Rare has been the autumn during the course of the intervening twenty-five years when there has not been significant debate, discussion, contempt and consternation over who will be where for Christmas. Early on, the decision making (and scorekeeping) was between my parents (this in the era prior to the sterility of email). As we grew, and came to decide for ourselves, though, Chris and I found ourselves feeling more and more torn, our loyalties split, our devotion questioned.
Our collective inability to address the issue reached critical mass the year after I graduated Syracuse. Chris and I picked up half a pound of turkey breast, a box of Stove Top, and a six pack from the local deli and called it a day. (It’s worth noting that I got high for the first time in nearly a year that afternoon. I didn’t come down — not for one day — for more than five years.)

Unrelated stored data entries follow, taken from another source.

Simulation summary

Crystal	Symmetry	Case	Functional	Remark	Result	lab value
bcc Fe	Im-3m	-	vdW-DF-cx	-	total magnetic moment per atom 2.15 μB/atom	saturation moment per atom 2.2 μB (bcc)
O21Pb4Se6V2	Fdd2	-	B3LYP	-	theoretical Eg^dir 4.09 eV	-
AlC3Nb4 MAX phase	-	-	HSEsol	-	formation energy per atom -0.74 eV atom⁻¹	-
hexagonal cupric selenide	-	-	revTPSS	-	formation energy per atom 0.01 eV atom⁻¹	formation enthalpy -39.5 kJ/mol, or -0.205 eV/atom (α, 298.15 K, direct synthesis calorimetry)
AlCNb2 MAX phase	-	-	DFT-LDA	-	G_iso 125 GPa; isotropic Young's modulus 308 GPa; orientation-averaged Poisson's ratio 0.232; elastic stiffness coefficient c11 342 GPa; elastic stiffness coefficient c12 101 GPa; elastic stiffness coefficient c13 131 GPa	shear modulus 117 GPa (polycrystal, ultrasonic speeds of sound), Young's modulus 286 GPa (polycrystal, ultrasonic speeds of sound), Poisson's ratio 0.21
α-MgH2	P42/mnm	-	revPBE	-	V/N 10.5 Å³/atom	volume 10.27 Å³/atom (diffraction)
Ba2BiInSe5	Cmc2_1	-	BLYP	-	V/N 33.9 Å³/atom	volume 30.29 Å³/atom (293 K, diffraction)
Ag2PdO2	Immm	on the r2SCAN structure	DD-r2SCANH with spin-orbit coupling	-	theoretical band-gap energy 0.96 eV	-
Bi2MnTe4 (manganese bismuth telluride)	R-3m	-	MS2	without LO-TO splitting	ω_max(Γ) 153 cm⁻¹	-
CaB4O7	P21/c	-	HSE06+D3	-	V/N 9.7 Å³/atom	-
rock-salt EuS	Fm-3m	-	r2SCAN+rVV10, at 300 K with vibrations	-	V/N 25.2 Å³/atom	volume 26.58 Å³/atom (diffraction)
InSb2Se4Br	C2/m	-	PBE0	-	theoretical band-gap energy 2.28 eV	band gap 1.35 eV (UV-vis diffuse reflectance)
Eu3S4 (trieuropium tetrasulfide)	I-43d	-	r2SCAN0	in its own antiferromagnetic order	total magnetic moment per atom 0.00 μB/atom	-
covellite CuS	P63/mmc	-	vdW-DF2	without LO-TO splitting	ω_max(Γ) 376 cm⁻¹	CuS (P63/mmc): highest zone-centre phonon 475 cm⁻¹ (film, Raman spectroscopy)
sylvanite (AgAuTe4)	-	-	vdW-DF2	the same as without the splitting, since it is a metal in vdW-DF2	highest Γ-point phonon frequency including LO-TO splitting 139 cm⁻¹	-
gamma-copper monoiodide	F-43m	-	vdW-DF-cx	-	longitudinal elastic wave velocity 3.33 km/s; S-wave velocity VS 1.57 km/s; Debye characteristic temperature 174 K	longitudinal speed of sound 2.797 km/s (zincblende, single crystal, 300 K, Hill average of single-crystal constants, ultrasonic pulse), Debye temperature 181 K (zincblende)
DFT results

HSE06 on r2SCAN+rVV10 geometries run on Pca2_1 ZrO2:(Gd,Ga) with 6.25% Gd and 6.25% Ga on the cation sublattice and 3.12% charge-compensating V_O on the O sublattice, zero stress, one Zr28Gd2Ga2O62 SQS supercell, coherent switching path through the t-phase (remark: not checked against measurements; the reversed state isn't stable) finished: activation energy to reach the tetragonal phase = 0.1 meV per formula unit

{"formula": "dehydrated amorphous SiO2 surface exposing strained silicon atoms and bearing 1.4 free OH groups per square nanometer", "case": "O atom (bonded to Ru, and to Si of the surface) of intact adsorbed RuO4, coverage 0.69 per nm²", "xc": "r²SCAN on r²SCAN+rVV10 geometries", "remark": "one small patch, and a learned potential made the glass; the surface is metastable, as it has a lower form; less sure, as electrons probably drifted into a level that the hole pulls down", "Bader atomic charge q(O) in the core-hole final state, hole charge counted [e]": -0.66, "change in adsorbate Bader electron population from the ground state to the core-hole state (overestimates electron transfer)": 0.42}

Girlfriends, wives, and children have only complicated matters.
And so it is that most years find my family (like, I know, most families) wrestling with the simple question of who will be where for Christmas, and who will not. There is a dance, of sorts, between those who ask early (and often), those who don’t speak until spoken to, and those who don’t speak at all.
There has been, to my parent’s (heck, to everyone’s) credit, significant healing of late. My entire family — mom, dad, dad’s wife, brother, brother’s wife, brother’s wife’s parents, brother’s wife’s brother, and I — have shared two of the last three Christmas dinners together. My mother calls it a “miracle.” And it probably is.
For now, though, nothing — not a “Rudolph” rerun, not a Yule Log, not One Big Happy Family, not even Ethan tearing through colorful rapping paper en route to his well-deserved gifts — can shake the memory of a little boy in the cold, vinyl backseat drawing circles in a foggy window and singing to himself.
* * *
My recollection is neither pristine, nor fully factual, nor intended as legacy or the sole perspective. Most art comes from a difficult place. Mine does, anyway. And this is one of my essential stories. So I tell it. I don’t write in judgement; things unfold as they do, and as they should. I write as an excercise, and a (continued) attempt to understand, to let go, and move on.
I imagine that, someday, seeing Christmas through the eyes of my own children will help. Seeing it through Ethan’s already has. Meanwhile, I’m grateful for my parent’s efforts towards making Christmas special and more “whole” again. And I’m looking forward to this Christmas, when all will be calm, and all will be bright.